PHDW’s focus is the impact of academic work on civic life and society, using the opportunities provided by digital technologies to amplify and distribute broadly what faculty do as teachers and scholars, collaborating with communities on projects that have social and artistic impact, and envisioning new ways of interacting with our many publics.
Special Collections contains over 200,000 rare books ranging in age from the 15th century to newly created artists’ books; over 800 manuscript collections, medieval to modern; and 7,000 feet of records that document the University’s history. The Libraries’ repository of primary source materials includes exceptional literary collections of writers from Walt Whitman to Iris Murdoch; historical collections document the French Revolution, Westward Expansion, the Civil War, Chautauqua and vaudeville performers, the culinary arts, political cartooning, screenwriting, and more. Our holdings also include tens of thousands of pamphlets, photographs, posters, sound recordings, and other formats.

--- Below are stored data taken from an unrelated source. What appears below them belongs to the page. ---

orthorhombic RhFe (Cmmm) | LDA | density of states N(E) averaged over approximately EF ± 0.2 eV 1.396 states/eV per atom | ⟨vF⟩ 3.527 10⁵ m/s | spin polarization near EF -18.78 % | maximum site-projected spin moment 2.519 Bohr magnetons [experiment: RhFe (CsCl type, Pm-3m): ordered moment = 3.3 μB (for Fe, antiferromagnetic state, low temperature, near-equiatomic)]
monoclinic Ga₂Al₂SnO₈ (C2/m), (100) plane strained biaxially by +1% | r2SCAN | E(ε) − E(0) 2.413 meV per atom | mean biaxial stress (tension positive) 3.449 GPa
trigonal GeSi₅ (P3m1), (0001) plane strained biaxially by +1% | Tersoff (force field) | atomic volume 20.7 A^3/atom
orthorhombic Ta₂O₅ (Pmm2), [100] axis strained uniaxially by -0.5% | PBE | unit cell dimension a 3.847 Å | unit-cell parameter b 7.412 Å | c-axis lattice parameter 6.240 Å | density 8.249 g/cm^3 | average nearest-neighbor distance 1.944 Å | minimum first-shell coordination distance d_min of O 1.928 Å [experiment: unstrained Ta2O5 (phase not stated): density = 8.2 g/cm³ (given as specific gravity)]
zircon-type ZrSiO₄ | PBEsol | density 4.644 g/cm^3 | average nearest-neighbor distance 1.715 Å | unit cell dimension a 6.618 Å | c-axis lattice parameter 5.986 Å | average nearest-neighbor distance at the 8-coordinate Zr site 2.197 Å [experiment: density = 4.68 g/cm³ (zircon (high)), a = 6.607 Å (zircon, X-ray diffraction)]
trigonal PtTe₂ (P3̄m1) | PBE+D3(BJ) | atomic volume 23.9 A^3/atom [experiment: volume = 24.43 Å³/atom (diffraction)]
trigonal MnFe₅ (P3̄m1), (0001) plane strained biaxially by +1.5% | MEAM (force field) | E(ε) − E(0) 5.458 meV per atom | mean biaxial stress (tension positive) 4.813 GPa
orthorhombic Cd₂ZnF₆ (Immm), pressurized to 12 GPa | rev-vdW-DF2 | maximum first-shell bond length around fluorine 2.789 Å | ΔV/V0 -8.543 %
18H-SiC, (112̄0) plane strained biaxially by +1% | PET-MAD-S 1.6 (machine-learned potential) | atomic volume 10.5 A^3/atom [experiment: unstrained SiC (24-layer polytype, R3m): volume = 10.37 Å³/atom (diffraction)]
wurtzite InP (P6₃mc), (0001) plane strained biaxially by -1% | PBEsol | atomic volume 24.9 A^3/atom [experiment: unstrained InP (F-43m): volume = 25.03 Å³/atom (diffraction)]
monoclinic Ag₂In₂SeTe₃ (C2), (001) plane strained biaxially by -2.4% | PET-MAD-S 1.6+D3(BJ) (machine-learned potential) | E(ε) − E(0) 5.193 meV per atom | mean biaxial stress (tension positive) -1.133 GPa
rhombohedral SnSiGe₂ (R3m), -3% equibiaxial strain in (0001), other strain components zero | PET-MAD-S 1.6 (machine-learned potential) | E(ε) − E(0) 22.11 meV per atom | mean biaxial stress (tension positive) -5.077 GPa
monoclinic Ti₃VO₈ (Cm), (001) plane strained biaxially by -3% | mBJ | net magnetization 0.08 μB/atom
orthorhombic WRe₇ (Pmmm), [100] axis strained uniaxially by -1.5% | PBEsol | atomic volume 14.7 A^3/atom
monoclinic Sc₃AlO₆ (Cm) | PBEsol | formation energy per atom -3.40 eV per atom
rhombohedral Al₄C₃ (R3̄m), (0001) plane strained biaxially by +3% | HSE06 | calculated band-gap energy 2.09 eV [experiment: unstrained Al4C3 (R-3m): band gap = 2.3 eV (single crystal, optical absorption)]
orthorhombic TaW (Cmmm), (100) plane strained biaxially by -3.6% | EAM (force field) | E(ε) − E(0) 47.56 meV per atom | mean biaxial stress (tension positive) -12.10 GPa
zinc blende GaAs (F4̄3m) | HSE06 | calculated minimum direct band gap 1.269 eV [experiment: band gap = 1.43 eV (zincblende)]
AuGaSe2 (P3m1) | r2SCAN (remark: doubtful) | ⟨vF⟩ 3.500 10⁵ m/s
tetragonal LiNbO₃ (P4mm) | PBE | formation energy per atom -2.54 eV per atom [experiment: LiNbO3 (R3c): formation enthalpy = -1338 kJ/mol]
rhombohedral AlInO₃ (R3̄c), (0001) plane strained biaxially by +2% | PBE+D4 | calculated band-gap energy 1.65 eV
rhombohedral Ru₂Cu₅Al₅ (R3) | AM05 (remark: doubtful: it includes the strain energy of another functional's geometry) | formation energy per atom -0.16 eV per atom
tetragonal AlNbO₄ (P4̄2₁m) | PET-OMat-S (machine-learned potential) | lowest zone-centre optic mode frequency (negative when imaginary) -126.0 cm^-1
monoclinic HfCO₄ (Cc) | PBE | atomic volume 14.7 A^3/atom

Simulation summary

Within DFT (r2SCAN), a N-on-B substitution in LaMn2BSi2 (space group P4/mmm) (1 in 4) (remark: doubtful: the cells may be in different spin or electronic states, so their differences needn't come from the stated change) is found to have a substitution energy of -1.9 eV. A Pb-on-Al substitution (next to 8 Al and 4 W) in W2RuAl5 (space group P4/mmm) (1 in 20) was studied in DFT (r2SCAN), where its density of states within about 0.4 eV of the Fermi level equals 0.552 states/eV per atom. An isolated sheet of Sn2GeS2Se4 (space group C2/m) (2 layers) was studied in HSE06+D3 (remark: doubtful: differences from other cells or methods may come from unequal k-meshes, smearings or other settings), where its calculated band gap equals 1.2 eV. Within DFT (r2SCAN), a H-on-O substitution (site 3 of 9) in Cu3Mo2O9 (space group P-1) (1 in 18) is found to have a largest spin moment on one atom of 0.618 μB. Within DFT (PBEsol), neutral Ag on the Cl site (5-fold site) in CsAgCl3 (space group I4/mmm) (40-atom cell, from the pure elements) is found to have a defect formation energy of 1.5 eV. Within DFT (r2SCAN), a Ga-on-In substitution in Zr4InN2 (space group Cmcm) (1 in 4) is found to have a density of states within about 0.4 eV of the Fermi level of 0.367 states/eV per atom. Ru2Co3Ni (space group P3m1) was studied in DFT (r2SCAN), where its density of states within about 0.2 eV of the Fermi level equals 0.819 states/eV per atom, its spin polarisation near the Fermi level equals -25.12 % and its largest spin moment on one atom equals 1.914 μB. Pt14BiSi20 (space group Pm) (middle pair) was studied in hybrid DFT (HSE06), where its density of states within about 0.4 eV of the Fermi level equals 0.240 states/eV per atom. The (100) surface of In2AlAs2Sb (space group I-4m2) (8.6 Å film) was studied in hybrid DFT (HSE06), where its calculated smallest direct gap equals 1.328 eV. Within hybrid DFT (HSE06), a Cl-on-Se substitution (site 1 of 6) in TaMo3Se6Te2 (space group P3m1) (1 in 18) is found to have a largest spin moment on one atom of 0.475 μB. A neutral Co interstitial in CaCoF5 (space group C2/c) (28-atom cell) was studied in DFT (PBEsol) (remark: not the ground state), where its calculated widest gap near the Fermi level equals 0.634 eV and its calculated gap between filled and empty levels equals 0.019 eV. An I-on-Te substitution (site 1 of 3) in ZrTe3 (space group P21/m) (1 in 24) was studied in r²SCAN+rVV10, where its substitution energy equals -0.4 eV. Sn3Pb5S2Se4Te2 (space group I4/mmm) was studied in DFT (r2SCAN), where its density equals 7.131 g/cm³, its mean distance to the nearest neighbour equals 2.989 Å, its lattice constant a equals 6.193 Å, its lattice constant c equals 24.61 Å, its mean distance from Sn to its 6 nearest neighbours equals 3.077 Å and its mean distance from Pb to its 6 nearest neighbours equals 3.099 Å. Within DFT (PBEsol), the (101) surface of Ba5Mg4In4 (space group C2/m) (4.7 Å film) is found to have a surface energy of 0.6 J/m2. Within MS-B86bl, CrCuAl2 (space group P4/mmm) is found to have a density of states within about 0.4 eV of the Fermi level of 0.487 states/eV per atom, a spin polarisation near the Fermi level of 11.75 % and a largest spin moment on one atom of 2.391 μB. A (100) slab of K2NiCl4 (space group I4/mmm) (11.8 Å film) was studied in hybrid DFT (HSE06) (remark: doubtful: the cells may be in different spin or electronic states, so their differences needn't come from the stated change), where its calculated band gap equals 2.7 eV. Within DFT (r2SCAN), Hf3RuPd2 (space group P4/mmm) is found to have a lattice constant a of 3.216 Å, a lattice constant c of 10.26 Å, a density of 13.29 g/cm³, a mean distance to the nearest neighbour of 2.825 Å and a shortest distance between two atoms of 2.801 Å. Within GAM, Ge substituting for Al in Ag2AlTeSe4 (space group P1) (1 in 4) (remark: doubtful: it includes the strain energy of another functional's geometry) is found to have a substitution energy of -0.2 eV. A (110) slab of GaBi2 (space group I4/mmm) (13.2 Å film) was studied in r²SCAN+SOC, where its work function equals 4.0 eV. Within HISS, Zr2AgAl2 (space group P4/mbm) is found to have a density of states within about 0.2 eV of the Fermi level of 0.292 states/eV per atom. Co3PdNi (space group R3m) was studied in DFT (PBEsol), where its net moment equals 1.2 μB/atom. Within hybrid DFT (HSE06), the (100) surface of Mn5ZnGa2 (space group I4/mmm) (5.6 Å film) is found to have a net moment of 2.3 μB/atom. Li4NbFe3O12 (space group P2) was studied in r²SCAN+rVV10 (remark: not the ground state), where its calculated widest gap near the Fermi level equals 0.334 eV and its calculated gap between filled and empty levels equals 0.334 eV. The (100) surface of K2CaSn2S4 (space group C2/m) (13.0 Å film) was studied in TM (remark: doubtful: it includes the strain energy of another functional's geometry), where its surface energy equals 0.3 J/m2.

Digital Research & Publishing explores ways that academic libraries can best leverage digital collections, resources, and expertise to support faculty and student scholars by: (1) Collaborating on interdisciplinary scholarship built upon digital collections; (2) Offering publishing services to support sustainable scholarly communication; (3) Engaging the community through participatory digital initiatives; (4) Promoting widespread use and reuse of locally built repositories and archives; (5) Advancing new technologies that support digital research and publishing.